Modern High-Performance Computing (HPC) systems are composed of heterogeneous hardware, including a diverse mix of accelerator devices to which compute kernels can be offloaded. Historically, achieving good performance on these devices has required multiple programming languages to be used, typically requiring a different optimized implementation for each new device. The performance of devices is therefore ultimately tied to the language used and implicitly the underlying framework, run-time and compiler used -- known as the back-end. Benchmark suites have been developed to compare the performance of different language/device combinations.

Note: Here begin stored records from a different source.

Calculated properties

Within SevenNet-0 (machine-learned potential), BaHfO6SrTi (No. 47) is found to have a bulk elastic modulus of 165 GPa.

B4P3N (P63mc) was studied in GFN1-xTB (tight binding), where its bulk elastic modulus equals 198 GPa.

MoSeTe (Cm) was studied in PET-OMAD-S+D3(BJ) (machine-learned potential), where its bulk elastic modulus equals 69 GPa.

In3N4Sc (No. 221) was studied in r2SCAN, where its bulk elastic modulus equals 194 GPa.

GeP4SiZn2 (No. 82) was studied in PBE, where its bulk elastic modulus equals 79 GPa.

Within PET-OMat-S+D3(BJ) (machine-learned potential), AsS3Sb (No. 12) is found to have a bulk elastic modulus of 25 GPa.

NbScSi2 (No. 31) was studied in PET-OMat-S+D3(BJ) (machine-learned potential), where its bulk elastic modulus equals 145 GPa.

Within SevenNet-0 (machine-learned potential), MoV3O8 (Cm) is found to have a bulk elastic modulus of 117 GPa.

AlAs6Ga6InP2 (No. 8) was studied in GFN1-xTB (tight binding), where its bulk elastic modulus equals 62 GPa.

Hf2CN (P4/mmm) was studied in WC, where its bulk elastic modulus equals 275 GPa.

AsIn6P3Sb2 (No. 157) was studied in SevenNet-0 (machine-learned potential), where its bulk elastic modulus equals 41 GPa.

C3GeSi5Sn (No. 8) was studied in PET-OMat-S (machine-learned potential), where its bulk elastic modulus equals 87 GPa.

Within SevenNet-0+D3(BJ) (machine-learned potential), PbZr3O8 (Cmmm) is found to have a bulk elastic modulus of 178 GPa.

O4Pt4SSe3 (No. 156) was studied in rVV10, where its bulk elastic modulus equals 84 GPa.

Within PET-OMat-S+D3(BJ) (machine-learned potential), InSbSTe2 (R3m) (remark: doubtful: the cell is unstable against strain in DFT) is found to have a bulk elastic modulus of 40 GPa.

MgMn2Ir (Ama2) was studied in MACE-MPA-0 (machine-learned potential) (remark: not the ground state), where its bulk elastic modulus equals 100 GPa.

Within PET-MAD-S 1.6 (machine-learned potential), Ga5AlP4As2 (P3m1) is found to have a bulk elastic modulus of 75 GPa.

Within PET-OMAD-S (machine-learned potential), Ge2MoSi2Ti (No. 5) is found to have a bulk elastic modulus of 153 GPa.

Within PET-OMat-S (machine-learned potential), CuS4Zn (No. 14) is found to have a bulk elastic modulus of 70 GPa.

CoGeNiSi (No. 11) was studied in MACE-MPA-0 (machine-learned potential), where its bulk elastic modulus equals 162 GPa.

Within PBE, Se5Te (No. 5) is found to have a bulk elastic modulus of 12 GPa.

Al3CoCu (No. 156) was studied in MACE-MPA-0 (machine-learned potential), where its bulk elastic modulus equals 135 GPa.

Within r2SCAN, fluorite-type AuGa2 is found to have a bulk elastic modulus of 86 GPa.

Within MACE-MPA-0 (machine-learned potential), Ge2O8SiSn (No. 5) is found to have a bulk elastic modulus of 16 GPa.

AsBiNi2 (No. 187) was studied in PET-OMat-S (machine-learned potential), where its bulk elastic modulus equals 106 GPa.

AlGaS3 (No. 161) was studied in PET-OMat-S (machine-learned potential), where its bulk elastic modulus equals 89 GPa.

Within MACE-MPA-0 (machine-learned potential), C3Fe9GeIn2 (No. 164) is found to have a bulk elastic modulus of 212 GPa.

Ba2SbVO6 (Pm) was studied in PET-OMat-S (machine-learned potential) (remark: doubtful: it relaxed to a cell whose proportions differ from the given one's by over 8%), where its bulk elastic modulus equals 64 GPa.

Within MACE-MPA-0 (machine-learned potential), AlGaLi2O4 (No. 20) is found to have a bulk elastic modulus of 89 GPa.

B4CoCrFeMo3 (No. 6) was studied in SevenNet-l3i5 (machine-learned potential), where its bulk elastic modulus equals 296 GPa.

CoRuSi2 (No. 123) was studied in PET-OMat-S (machine-learned potential), where its bulk elastic modulus equals 223 GPa.

Within MACE-MPA-0 (machine-learned potential), Cd2Mg3O6Zn (No. 8) is found to have a bulk elastic modulus of 99 GPa.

* Fe6PtPd (Fm-3m, No. 225), [001] axis strained uniaxially by +0.5%: MS2 magnetic moment 2.22 Bohr magnetons per atom
* ordered Cd0.25Mg0.75S0.625Te0.375 (P3m1, No. 156), (0001) plane strained biaxially by -0.5%: r2SCAN+rVV10 CBM effective mass 0.28 m_0
* ordered ReSe1.5Te0.5 (P3m1, No. 156): PET-OMat-S (machine-learned potential) (remark: doubtful: it includes the strain energy of another functional's geometry) ΔHf -0.03 eV atom⁻¹
* HfTi2PdNi3Sb4 (Pm): r²SCAN density 8.486 g/cm^3, ⟨dNN⟩ 2.575 Å, cell parameter a 6.716 Å, length of lattice vector b 4.127 Å, lattice parameter c 7.368 Å, conventional unit-cell parameter β 90.69 °
* TaPd6Al (P4/mmm, No. 123): LDA electronic density of states near the Fermi level (within about 0.2 eV) 0.125 states/eV per atom
* K2SnCl4I2 (I4/mmm), on the lattice of Rb2SnCl4I2: evGW0@r2SCAN calculated lowest direct bandgap 4.014 eV, median of the optical transition energies 10.65 eV
* Rb3ReH6 (Fm-3m, No. 225): r²SCAN magnetic moment 0.20 Bohr magnetons per atom
* ordered Cd0.5Zn0.5Se0.75Te0.25 (C2, No. 5): LDA calculated lowest direct bandgap 0.575 eV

Simulation summary

r2SCAN+rVV10 with HSE06 band edges run on BiHSe₂O₆ in Cc, monoclinic, point defect Zr(Bi) finished: (+/-) transition level above the valence band = 2.62 eV, (+/-) transition level below the conduction band = 2.26 eV
r2SCAN meta-GGA run on AlPO₄ in P6₂22, hexagonal finished: V/N = 14.2 Å3/atom; vs measured: AlPO4 (P3121): volume 12.86 Å³/atom (diffraction)
r2SCAN with HSE06 band edges run on Y(SeO3)F in P21/m, F on O's site, site 2e at 0.08 0.25 0.48 finished: zero-phonon transition energy for hole capture by the q = -1 defect = 3.25 eV, lattice relaxation energy for hole capture by the -1 charge state = 1.25 eV, average phonon energy for hole capture in charge state -1 = 60 meV, classical hole capture barrier from the configuration coordinate diagram (initial charge -1) = 0.81 eV, Eem (radiative h⁺ capture, initial charge -1) = 2.00 eV, emission bandwidth at room temperature for hole capture by a center of charge -1 = 0.71 eV
r2SCAN with HSE06 band edges run on Hf₂La₂O₇ pyrochlore, point defect Laᵢ (remark: further charges may be stable) finished: zero-phonon transition energy for hole capture by the q = +2 defect = 4.62 eV, lattice relaxation energy for hole capture by the +2 charge state = 0.68 eV, average phonon energy for hole capture in charge state +2 = 65 meV, lower limit on the Huang–Rhys factor for hole capture by a center of charge +2 = 10.5, classical hole capture barrier from the configuration coordinate diagram (initial charge +2) = 5.74 eV, Eem (radiative h⁺ capture, initial charge +2) = 3.94 eV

In this project, we aim to assess the consistency of standard benchmarks across different implementations---whether they truly perform an apples-to-apples comparison in functionality of codes and their underlying workload characteristics. In particular, we focus on Rodinia, which was specifically developed to compare languages and associated back-ends by duplicating applications in multiple languages, namely, OpenCL, CUDA and OpenACC. Recently, we’ve also added OpenMP and SYCL versions of a majority of Rodinia benchmarks.
This assessment will use the Architecture-Independent Workload Characterization (AIWC) tool to compare benchmark versions, identify and describe inconsistencies, and modify benchmarks as appropriate to support fair comparison. The output of this project will be in the form of improvements to existing benchmark suites, performance measurements, and documentation, made available as free software.